The Best Method for Baking Sourdough—Found!
Have you ever wanted to try sourdough baking but found it intimidating? Or have you, like me, tried sourdough baking methods ... only to give up when you couldn't keep up with the daily feeding, throwing away starter, and frequent baking? If you answered "yes" to any of these, then keep reading, because I've found the best method for baking sourdough bread.
Traditional Sourdough Baking: What's Wrong with It?
The problem with traditional sourdough baking method is that it requires you to do several undesirable things:
- Daily or almost daily feeding of your sourdough starter. This entails removing half of the starter and replacing it with the equivalent volume of flour and water. This doesn't take up a lot of time, but it's still a daily commitment. What if you have to travel? What if you get sick? What if you're just too busy? What if you forget?

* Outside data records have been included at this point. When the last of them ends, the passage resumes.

* cubic Ba3O12Re2SrZr2 (space group Pn-3m): r2SCAN density 7.47 g/cm³, energy above competing phases 23 meV/atom, cohesive energy 6.38 eV/atom
* Nb3W5 (space group P4/mmm), no spin: r2SCAN density 15.00 g/cm³, cohesive energy 7.45 eV/atom, states at Fermi level 0.504 per eV per atom
* tetragonal AgAsIn2S2 (space group I-4m2): r2SCAN+rVV10 density 5.17 g/cm³, energy above competing phases 54 meV/atom, cohesive energy 3.41 eV/atom
* monoclinic P4Ru3 (space group C2/m): r2SCAN+rVV10 density 7.27 g/cm³, energy above competing phases 67 meV/atom, cohesive energy 5.50 eV/atom, states at Fermi level 0.22 per eV per atom
* tetragonal CuFe2Ge (space group I4/mmm): r2SCAN density 8.34 g/cm³, energy above competing phases 59 meV/atom, cohesive energy 4.27 eV/atom, states at Fermi level 0.37 per eV per atom
* tetragonal SrF2 (strontium fluoride) (space group P4/nmm): r2SCAN density 4.63 g/cm³, energy above competing phases 81 meV/atom, cohesive energy 5.34 eV/atom [measured: SrF2 (Fm-3m): density 4.24 g/cm³ (theoretical full density), cohesive energy 5.28 eV per atom (heats of formation)]
* orthorhombic SrTe4Y2 (space group Pnma): r2SCAN+rVV10 density 5.40 g/cm³, energy above competing phases -3 meV/atom, cohesive energy 4.74 eV/atom
* hexagonal B4Fe8Ho3Mn3 (space group P6/mmm): r2SCAN density 8.29 g/cm³, energy above competing phases 23 meV/atom, states at Fermi level 0.52 per eV per atom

| compound | case | functional | remark | molecular adsorption energy, E(surface + molecule) − E(surface) − E(molecule) [eV] |
|---|---|---|---|---|
| amorphous SiO2 with 4.1 OH per nm² | ZrCl4 adsorbed on a full inhibitor layer of (dimethylamino)trimethylsilane (bound by SiMe3(NMe2) + H* → SiC3H9* + C2H7N; 2.8 per nm²), 1.45 nm² cell | ωB97M-V//r2SCAN+rVV10 | not checked against measurements; one patch of a glass that a learned potential made; the slab has a lower form | -0.65 |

- What do you do with half of the starter you removed? If you're not going to bake that day, then you must throw away the starter. This is wasteful and also just sad. You worked hard to get your starter nice and active and now you're just going to throw it away? Okay, if it makes you feel better, you can chuck the starter into your compost. That is, if you compost. (I do, and even then it still doesn't feel right to me).
- You really don't want to throw away all that starter? Then bake. And bake often. This is all well and good if you have a large family and if they like to eat bread. If neither of these applies to you, then you're out of luck.
Introducing: The Sourdough Whisperer's Method
I thought I had to give up sourdough baking ... until I discovered the 'sourdough whisperer's method' of sourdough baking. I'm referring to Elaine Boddy, a self-taught sourdough baker and author of three books on sourdough baking (I have them all!). Elaine's method changed my baking life forever.
Why Is This the Best Method for Baking Sourdough?
I consider this the best method for sourdough bread baking because it eliminates all the pain points I mentioned above:
- You don't have to feed your starter daily. You only feed the starter when you want to bake.
- You don't have to throw away any starter. You maintain a small amount of starter in your fridge, about a half cup. Before baking, you add the amount of flour and water you need (by weight) to make the amount of starter the recipe calls for. For example, if the recipe requires 100 g of starter, then you stir 50 g of flour and 50 g of water into your starter. Then you remove the 100 g you need for the recipe. This means you're left with the original amount of starter you had (you can add a little extra, if you wish, to account for tiny bits that are 'lost' on the bowl and measuring cups etc.).
In addition, Elaine's method is easier than traditional sourdough baking on two more counts:
- It requires no kneading. Instead, you do a series of 'pulls and folds' at regular intervals. You let time do the work of developing gluten strands. Plus, you do the pulls and folds right in the bowl where you mixed the dough. There's no need to move the dough to your countertop. The pulls and folds are similar to the French kneading technique, but much easier.
- For most of the recipes, you don't have to preheat the oven. This is a big relief if you're like me and you never know when to switch on the oven so that it and the dough are ready at the same time. So you turn on the oven way earlier than you think you'll be baking to make sure it's preheated when the dough is ready, which means wasting a lot of either gas or electricity. Not ideal at all! Elaine has figured out a way of baking the sourdough bread in a cold oven. That's right, you switch the oven on when you place the dough inside. I wasn't sure it would work, but it does and I've never looked back! Of course, the option to preheat the oven is always there, if that's what you prefer.
This is what a set of 'pulls and folds' looks like:
What equipment do I need to bake sourdough?
You don't need a lot of equipment and tools to bake sourdough bread successfully. Most of the items below are optional. Or you could easily substitute something you already have.
Recommended Resources
Dutch oven
A Dutch oven is the ideal vessel to bake sourdough bread in! It gives your bread a nice oven spring, crusty exterior, and crunchy bottom. Great for cooking other dishes, too! This is optional, though. In Easy Everyday Sourdough, Elaine shows you how to bake sourdough bread in the cake pans you already have.
Pullman loaf pan
Bake your sourdough bread in a Pullman loaf pan if you want perfectly square slices. Great for sandwiches! (Elaine's books, Easy Everyday Sourdough and The Sourdough Whisperer, include recipes specifically for a Pullman loaf pan.
Here's a sourdough bread I baked in a Pullman loaf pan:
The Bottom Line:
If you want to succeed at sourdough baking, then try Elaine Boddy's method, which I've found to be the easiest, most practical approach to sourdough baking. With her books and a few pieces of equipment, you'll be baking delicious and nutritious sourdough bread in no time!